Here’s a capture of the website I made on 2021-12-01

dec21_content = requests.get('https://raw.githubusercontent.com/EdwardJRoss/skeptric/98419583bc0c7b71ab9469250bbed924cdac448d/static/resources/about.html').content

And it’s byte-for-byte the same are the snapshot

dec21_content == original_content
True
sha1_digest(dec21_content)
'Z5NRUTRW3XTKZDCJFDKGPJ5BWIBNQCG7'

Removing Headers

The Wayback Machine version injects a header just after the <head> tag down to <-- End Wayback Rewrite JS Include-->.

It looks like a bit of javascript and some CSS (likely for tracking and adding banners, search, etc)

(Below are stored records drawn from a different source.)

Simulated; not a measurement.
{"formula": "SrGa2As2", "space_group": "P2/m", "property": "point defect", "of": {"defect": "interstitial H"}, "method": {"name": "DD-RSH-CAM supercell at one k-point, with the atoms held where r²SCAN left them after a search in PBEsol, and corrected for its size", "program": "VASP 6.6.1, with our DFT code for the band gap and the permittivities, and pydefect 0.10.1 for the correction", "known_error": "Hydrogen's levels were 0.13 eV from measured ones on average in eight semiconductors."}, "notes": ["Charges from +1 to −1 were calculated, in a supercell of 60 atoms whose images lie 9.6 Å apart. There, at one mean-value k-point, away from Γ, VASP relaxed 13 defect structures with PBEsol, and then, with r²SCAN, the best at each charge that the defect held. A relaxation stops, often at its first step in the second functional, once it is predicted to gain under 4 meV more in the first or 8 meV in the second, and that gain is counted. One that runs out of steps may have up to 50 meV left. The size correction (after Kumagai and Oba) uses a static permittivity of 16.7 to 18.6 by axis.", "Only its likeliest places were calculated, so a lower one may have been missed. Only the nearest neighbours are listed, so longer bonds may be left out."], "values": {"host_band_gap_eV": 0.88}, "structure": {"cell": {"a": 9.621, "b": 4.056, "c": 12.559, "beta": 95.84}, "sites": [["Sr", "1a", 0, 0, 0], ["Sr", "1g", 0.5, 0, 0.5], ["Sr", "2n", 0.2011, 0.5, 0.2758], ["Ga", "2m", 0.1077, 0, 0.5633], ["Ga", "2m", 0.4, 0, 0.0533], ["Ga", "2n", 0.196, 0.5, 0.8238], ["Ga", "2n", 0.3932, 0.5, 0.7198], ["As", "2m", 0.0522, 0, 0.7576], ["As", "2m", 0.4504, 0, 0.2536], ["As", "2n", 0.244, 0.5, 0.0236], ["As", "2n", 0.2594, 0.5, 0.5343]], "relaxed_in": "r²SCAN", "starting_structure": "a calculated one from the Materials Project"}, "ground_state": {"method": "r²SCAN", "program": "our DFT code", "energy_above_hull_meV_per_atom": 0, "magnetic_order": "none"}, "notes_on_the_results": {"notes": ["VASP then ran DD-RSH-CAM on three of the defect's structures and on the perfect cell, with the atoms held. Those are the states that were stable in r²SCAN or might become so, and the hybrid hasn't tested any other charge. The valence-band top is the perfect cell's highest level, moved by r²SCAN's step from its k-point to the true top, and the gap of 0.9 eV is DD-RSH-CAM's by our DFT code. DD-RSH-CAM's share of exact exchange falls from 100% at short range to 9% at long range, which is the inverse of the crystal's electronic permittivity, and is half way between at 0.4 Å.", "As the Fermi level rises through the gap, the defect's charge goes from +1 to −1. (+1/−1) lies 0.32 eV above the valence-band top and 0.56 eV below the conduction-band bottom. It takes more than one electron at once (negative U), and there the charge 0 lies 0.30 eV higher by a hydrogen-like estimate.", "Counting from the valence-band top, the study from r²SCAN's energies, in HSE06's gap of 0.8 eV, has (+1/−1) at 0.20 eV. That puts (+1/−1) 0.62 eV below HSE06's conduction-band bottom.", "At a charge of +1, it has 2 Ga at 1.62 Å. At a charge of −1, it has 1 Ga at 1.93 Å.", "The remaining notes are on the crystal's structure and ground state.", "At its size, the gap in r²SCAN is typically 20 to 40% too narrow, by our tests, and can be under half the real one."]}, "run_times": {"this_property": ["Our DFT code, r²SCAN DFPT permittivity and Born charges with their ground state (20 atoms, 84 k-points, further k-points of its own for the field's response): 7.1 min on 16 vCPUs (AMD EPYC).", "Our DFT code, RPA@r²SCAN dielectric matrix at one q-point with its ground state (20 atoms, 2 k-points, 2,034 empty bands, 150 eV screening cutoff): 1.7 min on 16 vCPUs (AMD EPYC).", "Our DFT code, DD-RSH-CAM single point (20 atoms, 36 k-points): 25 min on 32 vCPUs (AMD EPYC).", "Our DFT code, DD-RSH-CAM's screened stand-in single point with band energies (20 atoms, 36 k-points, bands at 2 k-points): 71 min on 32 vCPUs (AMD EPYC).", "Our DFT code, r²SCAN single point (20 atoms, 24 k-points): 19 s on 4 vCPUs (Intel Xeon 6975P-C).", "Our DFT code, HSE06 single point with band energies (20 atoms, 36 k-points, bands at 2 k-points): 31 min on 32 vCPUs (AMD EPYC).", "Our DFT code, r²SCAN single point with band energies (20 atoms, 48 k-points, bands at 4 k-points): 12 s on 16 vCPUs (AMD EPYC).", "Our DFT code, r²SCAN DFPT Γ-point phonons, permittivity and Born charges with their ground state (20 atoms, 84 k-points, further k-points of its own for the field's response): 9.8 min on 16 vCPUs (AMD EPYC).", "pydefect, finite-size charge corrections, 15 runs: 2 to 3 s each on 4 vCPUs, summing to 36 s.", "Its runs, timed or not, include those on the perfect crystal, and the semilocal search for the defect's structures."]}}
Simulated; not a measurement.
{"formula": "YAg2ScO4", "space_group": "P-3m1", "property": "Seebeck coefficient against doping and temperature", "of": {"carriers": "holes"}, "method": {"name": "Boltzmann equation at a constant relaxation time, on HSE06's bands with spin–orbit coupling, as our own script fitted them to its levels and r²SCAN's", "program": "The DFT code and BoltzTraP2 26.3.1", "known_error": "In our only tests with gaps over 1 eV in r²SCAN, on three oxides and TiCoSb, whose gaps reach 2.2 eV, it fell short of all 14 measured coefficients, typically by a third."}, "notes": ["BoltzTraP2 interpolated the bands from 190 k-points that symmetry leaves distinct, and misses further points near the edges by about 2 meV.", "Each mass is that of one parabolic band with as many holes and the same conductivity or Seebeck coefficient.", "The values without an axis are for grains of all orientations side by side.", "While one sign of carrier conducts, the coefficient depends on how the relaxation time changes with energy, and not on its length. The second set of values has scattering in proportion to the density of states, which in doped crystals missed measurements by more, nearly always falling short, and sometimes had the wrong sign.", "Doping only moves the Fermi level in the static crystal's bands, which is crude at 10²¹ per cm³. Phonon drag and polarons are left out, and whether the crystal can be so doped or so heated isn't calculated.", "The remaining notes are on the crystal's structure and ground state.", "r²SCAN puts Cu's and Ag's filled d levels too high, so such a compound's gap is typically 0.8 to 1.5 eV too narrow, and can close."], "caution": "Some of these results are doubtful; see the notes after them.", "values": {"net_doping_per_cm3": [1e+18, 1e+19, 1e+20, 1e+21], "seebeck_coefficient_microvolt_per_K": {"300 K": [769, 571, 373, 181], "600 K": [834, 635, 437, 239], "900 K": [862, 664, 465, 266]}, "seebeck_coefficient_with_scattering_by_density_of_states_microvolt_per_K": {"300 K": [744, 546, 351, 181], "600 K": [853, 655, 458, 266], "900 K": [897, 699, 501, 304]}, "seebeck_coefficient_by_axis_microvolt_per_K": {"a": {"300 K": [772, 574, 376, 185], "600 K": [836, 638, 439, 242], "900 K": [864, 666, 468, 268]}, "c": {"300 K": [750, 552, 354, 159], "600 K": [816, 618, 419, 223], "900 K": [843, 645, 446, 247]}}, "conductivity_over_relaxation_time_1e18_per_ohm_m_s": {"300 K": [0.013, 0.13, 1.3, 12], "600 K": [0.011, 0.11, 1.1, 11], "900 K": [0.011, 0.11, 1.1, 11]}, "conductivity_over_relaxation_time_by_axis_1e18_per_ohm_m_s": {"a": {"300 K": [0.016, 0.16, 1.6, 15], "600 K": [0.015, 0.15, 1.5, 15], "900 K": [0.015, 0.15, 1.5, 15]}, "c": {"300 K": [0.0055, 0.055, 0.54, 4.7], "600 K": [0.0042, 0.042, 0.42, 4.0], "900 K": [0.0038, 0.038, 0.38, 3.7]}}, "fermi_level_below_the_valence_band_top_eV": {"300 K": [-0.17, -0.11, -0.05, 0.02], "600 K": [-0.39, -0.27, -0.15, -0.02], "900 K": [-0.62, -0.44, -0.26, -0.08]}, "conductivity_mass_in_electron_masses": {"300 K": [2.2, 2.2, 2.2, 2.4], "600 K": [2.5, 2.5, 2.5, 2.5], "900 K": [2.5, 2.5, 2.5, 2.5]}, "seebeck_mass_in_electron_masses": {"300 K": [8.5, 8.5, 8.4, 8.1], "600 K": [7.0, 7.0, 6.9, 6.7], "900 K": [5.8, 5.8, 5.8, 5.6]}, "highest_power_factor_over_relaxation_time_1e10_W_per_m_K2_s": {"300 K": 39, "600 K": 64, "900 K": 79}, "doping_at_that_power_factor_per_cm3": {"300 K": 1e+21, "600 K": 1e+21, "900 K": 1e+21}, "seebeck_coefficient_at_that_power_factor_microvolt_per_K": {"300 K": 181, "600 K": 239, "900 K": 266}, "gap_of_these_bands_eV": 3.67}, "structure": {"cell": {"a": 3.357, "c": 12.421}, "sites": [["Ag", "2d", "1/3", "2/3", 0.2561], ["Y", "1a", 0, 0, 0], ["Sc", "1b", 0, 0, 0.5], ["O", "2d", "1/3", "2/3", 0.0898], ["O", "2d", "1/3", "2/3", 0.4225]], "relaxed_in": "r²SCAN", "starting_structure": "a calculated one from the Open Quantum Materials Database"}, "ground_state": {"method": "r²SCAN", "program": "dft", "energy_above_hull_meV_per_atom": 41, "magnetic_order": "none"}, "notes_on_the_results": {"notes": ["The bands are r²SCAN's, corrected by a fit to HSE06's own levels at 50 k-points. Near the edges the fit misses a point that is left out of it by about 2 meV, on average.", "The bands have a gap of 3.67 eV, against a gap of 2.70 eV in r²SCAN with spin–orbit coupling.", "Within 0.3 eV of their top, the valence bands have maxima at M (3 valleys) and at H (2 valleys, 0.05 eV lower). Valleys with a barrier of under 15 meV between them count as one.", "The highest power factor is sought among the dopings of 10¹⁷ to 10²¹ per cm³ that give the coefficient the carriers' own sign, and leave the Fermi level within 0.5 eV of the gap. At 300, 600 and 900 K it is still rising at one of those limits."]}, "run_times": {"this_property": ["r²SCAN+SOC single point with band energies, 3 runs (8 atoms, 98 k-points): from 8 s (bands at 26 k-points) to 28 s (bands at 154 k-points) on 16 vCPUs (Intel Xeon), summing to 47 s.", "r²SCAN+SOC single point with band energies, 2 runs (8 atoms, 98 k-points): 13 s (bands at 7 k-points) and 20 s (bands at 8 k-points) on 4 vCPUs (Intel Xeon).", "Gaussian-process model of a hybrid's correction to the bands, 3 runs: 1 to 2 s each on 4 vCPUs (AMD EPYC), summing to 4 s.", "HSE06+SOC single point with band energies, 2 runs (8 atoms, 36 k-points, light settings): 48 s (bands at 24 k-points) and 80 s (bands at 19 k-points) on 16 vCPUs.", "BoltzTraP2, band interpolation and Boltzmann transport (8 atoms, 6 bands, 190 irreducible k-points): 6 s on 4 vCPUs (AMD EPYC).", "BoltzTraP2, band interpolation and search for valleys (8 atoms, 6 bands, 190 irreducible k-points): 3 s on 4 vCPUs (AMD EPYC).", "Together these used 50 vCPU-minutes."]}}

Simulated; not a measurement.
{"material": "amorphous Ni₅₀W₂₄Ta₁₄B₁₂", "nominal_atomic_percent": {"B": 12.0, "Ni": 50.0, "Ta": 14.0, "W": 24.0}, "how_its_cells_were_made": "The learned potential PET-MAD-S 1.6 cooled 6 melts of about 100 atoms (starting temperature 4400 to 4500 K) at 120 K/ps, with its pressure corrected to DFT's, to 45% of their starting temperature, and then to 300 K in a few ps. VASP, in r²SCAN at one k-point, without spin, then relaxed each glass's atoms and volume at 0 K. So fast a quench leaves more disorder than a real glass has, and the composition may really crystallise or unmix.", "cell": "Number 5 of 5. One cell's values scatter about the glass's.", "atoms_in_the_cell": {"B": 12, "Ni": 50, "Ta": 14, "W": 24}, "structure": {"method": "A learned potential's quench, relaxed in r²SCAN by VASP.", "cubic_cell_side_angstrom": 10.738, "positions_angstrom": {"B": [[8.19, 5.03, 10.46], [2.17, 1.66, 0.3], [8.6, 4.2, 6.37], [7.82, 7.77, 8.53], [3.4, 0.45, 0.87], [6.32, 1.59, 10.31], [2.32, 8.62, 4.31], [3.22, 7.74, 0.18], [3.09, 9.46, 0.78], [1.18, 3.18, 7.35], [10.65, 7.07, 10.6], [4.33, 3.27, 6.39]], "Ni": [[7.81, 4.64, 1.81], [4.31, 9.18, 9.92], [9.93, 1.68, 4.35], [10.06, 5.14, 7.34], [4.66, 6.8, 9.96], [10.49, 8.87, 1.14], [7.74, 1.67, 8.8], [6.29, 5.79, 0.48], [10.11, 2.71, 8.26], [7.11, 2.96, 3.71], [4.79, 5.63, 7.56], [0.4, 7.28, 8.11], [9.41, 0.27, 7.95], [4.22, 2.0, 10.43], [1.37, 1.16, 3.69], [8.61, 6.94, 0.63], [2.65, 0.2, 9.7], [1.9, 6.41, 4.09], [9.18, 8.65, 7.18], [0.58, 2.37, 1.39], [7.28, 1.91, 1.48], [4.09, 7.55, 3.69], [3.63, 1.06, 4.74], [2.01, 10.22, 5.6], [10.4, 5.93, 5.03], [1.44, 10.67, 1.3], [3.07, 3.91, 7.97], [2.77, 6.93, 8.6], [9.3, 3.03, 2.52], [6.77, 6.01, 8.97], [9.39, 10.41, 5.61], [7.92, 0.08, 10.62], [8.2, 9.19, 1.89], [6.73, 3.56, 10.38], [3.94, 5.25, 5.31], [5.76, 5.09, 3.55], [4.53, 4.48, 9.92], [3.15, 9.44, 7.87], [9.21, 6.26, 9.23], [4.71, 3.11, 4.34], [1.8, 6.35, 0.14], [4.74, 8.32, 1.44], [10.46, 3.57, 5.72], [3.18, 4.54, 3.2], [7.44, 9.81, 8.38], [0.76, 9.75, 7.72], [7.01, 9.69, 6.06], [8.03, 4.07, 8.32], [5.47, 1.22, 3.17], [1.67, 2.39, 9.21]], "Ta": [[1.89, 7.95, 2.13], [4.53, 9.74, 5.77], [5.96, 7.05, 5.3], [0.81, 4.83, 9.22], [5.51, 8.06, 7.88], [0.06, 0.65, 9.93], [10.72, 9.81, 3.54], [2.29, 2.96, 5.24], [0.71, 4.17, 3.28], [9.91, 6.89, 2.73], [1.66, 5.43, 6.54], [6.85, 6.99, 2.52], [0.44, 8.11, 5.69], [6.71, 8.45, 10.53]], "W": [[3.12, 2.12, 2.33], [5.38, 0.29, 8.55], [0.46, 1.19, 6.5], [5.93, 1.45, 5.76], [6.05, 9.37, 3.52], [6.39, 4.25, 6.01], [8.09, 6.47, 6.74], [8.29, 5.1, 4.28], [3.97, 5.93, 1.54], [5.57, 2.92, 8.25], [7.88, 0.48, 3.73], [5.27, 3.53, 1.7], [3.32, 1.37, 7.4], [3.14, 7.57, 6.2], [9.09, 2.88, 10.64], [5.59, 0.03, 1.02], [9.58, 0.64, 1.65], [2.52, 3.94, 0.52], [9.49, 8.89, 9.65], [8.34, 2.0, 6.35], [1.45, 8.72, 9.95], [8.45, 8.26, 4.54], [3.44, 10.09, 2.99], [10.38, 4.91, 0.86]]}}, "density": {"method": "The volume that VASP's r²SCAN gave after the learned potential's quench.", "known_error": "Against 31 measured amorphous metals it was 3% high on average, and its root-mean-square error in a change was 9%.", "g_per_cm3": 13.4}, "resistivity": {"method": "Calculated by the Kubo–Greenwood formula, in r²SCAN without spin, by our plane-wave PAW DFT code, at 500 eV on a shifted 3×3×3 mesh. The formula's delta function is broadened to a half-width of 0.1 eV at 1/e of its height. The conductivity is averaged over the axes. The structure is VASP's relaxed one, with no thermal motion, so the temperature enters only by the Fermi function. Spin–orbit coupling, localisation beyond the cell, and a real sample's impurities, voids and surfaces are left out.", "known_error": "It narrowly missed our bar on 93 measured amorphous metals with under 40% of Mn, Fe and Co. It was about 10% low on average, and the root-mean-square error of the logarithm was 26% (32% among films), against 53% for one constant. By a split made afterwards, the 71 that are based on transition metals give 21% against 28%, with 83% of clearly different pairs in the right order, where our bar is 85%. All ten that measure over 300 µΩ cm came out at 0.4 to 0.7 of that. Only one of the 93 held nitrogen, and none was a boride or phosphide of an early transition metal.", "at_300_k_microohm_cm": 162.0, "at_other_broadenings_microohm_cm": {"0.05 eV": 154.0, "0.2 eV": 153.0, "0.4 eV": 144.0}, "notes_on_the_results": {"cautions": ["Among the checked alloys that were calculated at 100 to 200 µΩ cm, one constant did as well as this method (22%), so a small difference from another such alloy may not be real."]}}, "density_of_states": {"method": "Our sums over the same levels, in r²SCAN without spin, by our plane-wave PAW DFT code, each broadened by exp(−x²/s²) with s = 0.15 eV, and counting both spins.", "known_error": "It wasn't checked against measurements. A measured Sommerfeld coefficient is larger than the bare one, by the electrons' coupling to vibrations and spins.", "at_the_fermi_level_per_ev_and_atom": 0.71}, "run_times": ["r²SCAN ground state and Kubo–Greenwood sums in our DFT code (100 atoms): 235 s on 16 vCPUs (AMD EPYC)."]}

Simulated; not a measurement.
{"material": "amorphous Si₉₅Al₅ oxynitride with 37% N", "nominal_atomic_percent": {"Al": 1.88, "N": 23.12, "O": 39.38, "Si": 35.63}, "how_its_cells_were_made": "The learned potential PET-MAD-S 1.6 cooled 6 melts of about 104 atoms (starting temperature 3800 to 4400 K) at 84 to 96 K/ps, with its pressure corrected to DFT's, to 45% of their starting temperature, and then to 300 K in a few ps. VASP, in r²SCAN+rVV10 without spin, then relaxed each glass's atoms and volume at 0 K. Springs kept the hot anions from pairing. So fast a quench leaves more disorder than a real glass has, and the composition may really crystallise or unmix.", "cell": "Number 6 of 6. One cell's values scatter about the glass's.", "atoms_in_the_cell": {"Al": 2, "N": 24, "O": 41, "Si": 37}, "structure": {"method": "A learned potential's quench, last relaxed in r²SCAN+rVV10 by our DFT code.", "cubic_cell_side_angstrom": 11.374, "positions_angstrom": {"Al": [[7.3, 4.19, 2.43], [4.18, 4.4, 4.12]], "N": [[2.47, 1.05, 4.79], [3.45, 3.01, 3.08], [5.4, 3.99, 5.42], [8.46, 1.27, 8.18], [7.24, 2.9, 3.81], [8.08, 1.86, 10.82], [3.21, 5.19, 5.58], [2.04, 2.14, 0.56], [0.95, 3.49, 5.22], [7.23, 7.77, 7.88], [6.77, 10.45, 7.17], [8.16, 8.42, 3.43], [4.08, 9.19, 11.12], [1.23, 9.08, 0.41], [10.44, 10.09, 4.39], [3.0, 7.46, 1.95], [9.02, 0.58, 5.92], [2.07, 6.89, 10.75], [6.1, 10.38, 4.08], [6.8, 8.68, 10.14], [6.07, 9.71, 1.6], [6.73, 5.69, 10.17], [2.14, 4.82, 1.26], [5.58, 7.09, 0.83]], "O": [[0.28, 6.75, 1.26], [0.4, 0.07, 1.65], [5.28, 6.16, 7.09], [7.86, 5.71, 2.95], [10.88, 1.71, 4.53], [6.07, 2.15, 8.88], [0.08, 10.36, 8.77], [1.0, 2.42, 2.69], [3.97, 1.61, 7.17], [9.74, 3.16, 6.46], [8.87, 6.43, 9.46], [9.19, 4.39, 11.2], [10.66, 2.28, 0.56], [6.55, 0.97, 2.05], [4.18, 5.1, 10.91], [10.34, 10.45, 11.08], [10.14, 4.65, 4.24], [10.39, 7.38, 3.91], [4.18, 10.67, 5.99], [6.65, 1.68, 6.3], [5.08, 1.48, 4.5], [1.22, 1.34, 9.56], [4.28, 3.99, 7.98], [0.38, 5.97, 5.82], [7.29, 6.59, 5.39], [8.91, 0.64, 3.16], [11.23, 1.33, 7.45], [8.94, 9.7, 8.85], [8.53, 2.91, 1.82], [8.16, 3.8, 8.86], [10.34, 9.13, 1.9], [4.58, 5.55, 2.95], [10.8, 8.08, 10.12], [2.0, 11.32, 7.33], [1.16, 5.78, 3.58], [4.04, 0.26, 2.53], [5.54, 8.46, 5.89], [6.23, 4.39, 1.09], [3.69, 2.12, 9.75], [1.92, 4.04, 10.04], [5.85, 7.64, 3.37]], "Si": [[6.68, 9.12, 3.07], [1.64, 5.05, 5.34], [0.8, 0.36, 8.33], [0.56, 7.59, 11.19], [6.35, 7.23, 6.57], [4.57, 2.46, 8.44], [7.36, 9.36, 8.5], [11.02, 6.05, 4.35], [9.75, 0.16, 4.48], [7.66, 2.27, 9.29], [3.16, 0.48, 6.36], [9.7, 1.62, 7.1], [3.75, 1.42, 3.64], [0.55, 1.59, 1.21], [1.68, 6.29, 2.0], [8.31, 4.98, 9.96], [10.6, 3.38, 5.15], [5.63, 8.74, 0.12], [4.64, 6.97, 2.25], [7.34, 7.13, 9.49], [2.82, 8.37, 0.34], [7.8, 1.72, 2.75], [10.33, 9.62, 9.68], [11.3, 10.03, 0.96], [9.11, 2.79, 0.25], [5.66, 10.06, 5.77], [2.58, 5.26, 10.95], [5.67, 5.52, 0.09], [7.43, 6.92, 3.83], [5.59, 11.12, 2.5], [6.17, 2.57, 5.06], [4.55, 4.81, 6.62], [2.21, 2.43, 10.25], [7.61, 0.54, 6.89], [9.86, 8.89, 3.44], [1.18, 2.04, 4.36], [2.38, 3.26, 1.81]]}}, "density": {"method": "The volume that VASP's r²SCAN+rVV10 gave after the learned potential's quench.", "known_error": "It was 4% from the measured density (root mean square) in 45 oxide glasses and dense films.", "g_per_cm3": 2.35}, "thermal_conductivity": {"method": "Calculated by the harmonic theory of Allen and Feldman, in r²SCAN+rVV10 without spin, by our plane-wave PAW DFT code. That relaxed the cell's atoms again at its volume, to 0.003 eV/Å, and found its force constants by perturbation theory, at 500 eV and Γ. They were interpolated to 4×4×4 wavevectors, with the long-ranged forces of the Born charges. A mode's diffusivity sums its couplings to the others by the heat flux, and we gave that sum's delta function a Gaussian's standard deviation of 1.6 meV, which is four spacings of the lower half of the modes. The modes have Bose–Einstein statistics, and the structure is frozen at every temperature. Anharmonicity, the long free paths of sound waves, any electrons' heat and a film's interfaces are left out.", "known_error": "It usually reads low, and it failed its check on films. For about 55 bulk oxide glasses at room temperature, it gave a median 0.8 of the measured value, and 0.65 to 1.1 for eight in ten. About a quarter of those were measured as diffusivities, which we multiplied by our own heat capacities. For 19 oxide and nitride films the median was 0.8 too, but that range was 0.5 to 1.6, and it predicted the changes between one laboratory's films no better than assuming none. In–Zn and In–Ga–Zn oxides read 0.45 to 0.75, and no oxide of Hf or Zr could be checked. Other temperatures are nearly unchecked, and the cold values can be much lower still, as Si₃N₄'s was at 100 K.", "at_300_k_w_per_m_k": 0.937, "along_x_y_and_z_at_300_k_w_per_m_k": [0.954, 1.02, 0.834], "by_temperature_w_per_m_k": {"100 K": 0.417, "150 K": 0.614, "200 K": 0.755, "250 K": 0.859, "300 K": 0.937, "400 K": 1.04, "500 K": 1.11, "600 K": 1.16}}, "dielectric_response": {"method": "Perturbation theory in r²SCAN+rVV10 by our DFT code, on a shifted 2×2×2 mesh, with the ions' part from the harmonic modes at Γ. One soft mode can dominate that part in a cell.", "known_error": "These weren't themselves checked against measurements. In 356 oxide cells both constants were a median 2% above those of a method in VASP, whose static constant erred by about 25% against measured oxides. That one was 1.6 to 1.8 times too high for five of nine films with much La or Zr, and only 0.4 to 0.6 of the four highest measured constants, those of Nb₂O₅, SrTa₂O₆, LaLuO₃ and a bismuth borate.", "electronic_dielectric_constant": 2.62, "static_dielectric_constant": 4.95, "mean_born_charges_e": {"Al": 2.53, "N": -2.03, "O": -1.75, "Si": 3.12}}, "run_times": ["r²SCAN+rVV10 relaxation, perturbation theory with a field and Allen–Feldman sums in our DFT code (104 atoms): 460 s on 16 vCPUs (AMD EPYC)."]}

print(wayback_content[:1500].decode('utf-8'))
<!DOCTYPE html>
<html lang="en-us">
<head><script src="//archive.org/includes/analytics.js?v=cf34f82" type="text/javascript"></script>
<script type="text/javascript">window.addEventListener('DOMContentLoaded',function(){var v=archive_analytics.values;v.service='wb';v.server_name='wwwb-app216.us.archive.org';v.server_ms=347;archive_analytics.send_pageview({});});</script>
<script type="text/javascript" src="/_static/js/bundle-playback.js?v=UfTkgsKx" charset="utf-8"></script>
<script type="text/javascript" src="/_static/js/wombat.js?v=UHAOicsW" charset="utf-8"></script>
<script type="text/javascript">
  __wm.init("http://web.archive.org/web");
  __wm.wombat("https://skeptric.com/about/","20211120235913","http://web.archive.org/","web","/_static/",
          "1637452753");
</script>
<link rel="stylesheet" type="text/css" href="/_static/css/banner-styles.css?v=omkqRugM" />
<link rel="stylesheet" type="text/css" href="/_static/css/iconochive.css?v=qtvMKcIJ" />
<!-- End Wayback Rewrite JS Include -->

    <meta charset="utf-8"/>
    <meta http-equiv="X-UA-Compatible" content="IE=edge"/>

    
    
    <title>About Skeptric · </title>

    <meta name="HandheldFriendly" content="True"/>
    <meta name="viewport" content="width=device-width, initial-scale=1.0"/>

    
    <link rel="stylesheet" href="http://web.archive.org/web/20211120235913cs_/https://skeptric.com/style.main.min.5ea2f07be7e07e221a7112a3095b89d049b96c48b831f16f1015bf2d95d914e5.css"/>
<script async src="http://web.archiv

It’s missing from the original

print(original_content[:500].decode('utf-8'))
<!DOCTYPE html>
<html lang="en-us">
<head>
    <meta charset="utf-8" />
    <meta http-equiv="X-UA-Compatible" content="IE=edge" />

    
    
    <title>About Skeptric · </title>

    <meta name="HandheldFriendly" content="True" />
    <meta name="viewport" content="width=device-width, initial-scale=1.0" />

    
    <link rel="stylesheet" href="https://skeptric.com/style.main.min.5ea2f07be7e07e221a7112a3095b89d049b96c48b831f16f1015bf2d95d914e5.css" />
<script async src="https://www.googletagm
def remove_wayback_header(content):
    _start = b'<script src="//archive.org/includes/analytics.js'
    _end = b'<!-- End Wayback Rewrite JS Include -->\n'
    start_idx = content.find(_start)
    end_idx = content.find(_end)
    if start_idx < 0 or end_idx < 0:
        raise ValueError("Could not find")
    return content[:start_idx] + content[end_idx+len(_end):]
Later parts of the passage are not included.